[Date Prev][Date Next][Thread Prev][Thread Next][Date Index][Thread Index]

Re: [Condor-users] server hardware for a big pool



> Hello all,
> we are currently running all condor daemons on a P3 1Ghz 2GB Mem, with
> ~1700 Clients. As this machine is totally at the edge, we where
wondering,
> what hardware other people with pools of thousands of machines (ours
will
> be 4000+ machines at the end) are using and also how they are
organised.

Do you mean you're running the schedd, negotiator and collector daemons
all on this one machine? Or do you have schedds scattered throughout
your grid and this is just your collector/negotiator machine?

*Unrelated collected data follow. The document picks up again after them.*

Predictions of a model fitted to DFT for known or invented materials (not first-principles results)

| Formula | Space group | Method | Remark | Result |
|---|---|---|---|---|
| C7H13FeN12 | P-1 | ML-r2SCAN+rVV10 | - | predicted Eg 1.04 eV |
| Ti5CoSn3 | P63/mcm | ML-r2SCAN meta-GGA | - | predicted Eg 0.00 eV |
| monoclinic KSr2NbO5 | P2/c, no. 13 | ML-r2SCAN meta-GGA | - | effective hole mass 6.0 m₀ |
| ZnCdS (Zn content 37.5%)/AlAs heterostructure, (110) orientation, at the in-plane lattice constant of Ge | - | ML-HSE06 with spin–orbit coupling | this method failed a lab check | valence band discontinuity ΔEv (positive if higher in the first layer) -1.10 eV |
| Ir6BeGa4Pd | C2/m | ML-r2SCAN meta-GGA | - | G-modulus 100 GPa |
| KRbTa2Te2O12 | C2/c | ML-r2SCAN meta-GGA | - | average electron effective mass 0.76 m₀ |
| amorphous Sn49In39Zn12 oxide | - | ML-r2SCAN+rVV10 | a learned potential made the glass | formation energy -1.75 eV per atom |
| monoclinic CeCrS3 | P2_1/m, no. 11 | ML-r2SCAN+rVV10 | - | predicted Eg 0.05 eV |
| P63/mmc BN(0001) on Fm-3m SnTe(110) | - | ML-r2SCAN+rVV10 with HSE06 band edges | - | valence band discontinuity ΔEv (positive if higher in the film) -2.53 eV |
| a-SiO2/(Al,Y)Ox/a-HfO2 (Al:Y = 50:50 in the interlayer) | - | ML-r2SCAN meta-GGA | a learned potential made the glass; this method failed a lab check; the HfO2 is largely crystalline | threshold voltage shift -0.171 V |
| hexagonal SrCu2Ga | P6_3/mmc, no. 194 | ML-r2SCAN meta-GGA | - | plasma frequency 5.74 eV |
| cubic SrCu | Pm-3m, no. 221 | ML-r2SCAN, quasi-harmonic to first order | - | r²SCAN orientation-averaged coefficient of linear thermal expansion at 300 K 21.4 ×10⁻⁶ K⁻¹ |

If it's a centralized schedd system than the schedd daemon should be
alone on it's own machine, preferrably one with multiple
processors/cores because it needs a lot of CPU to do scheduling and it
spawns a new process (called a condor_shadow) for every job that runs in
your system. So if this is your only schedd and you've got 4000 VMs
that's 4000 condor_shadow processes. 
 
> Also I would like to know, if we should create one big pool, or maybe
some
> smaller pools (what size) and flock them ? I would tend to go for one
big
> pool, as this is easier for the administration (all the same config
file).

It really depends on what you're trying to achieve. Do you have multiple
schedds in your one big pool approach or just one? You'll probably need
multiple schedds to scale up to 4k VMs. One collector/negotiator machine
can handle a pool this size, but one schedd will probably crumble under
the load.

With some more information I can probably give you less general answers.

- Ian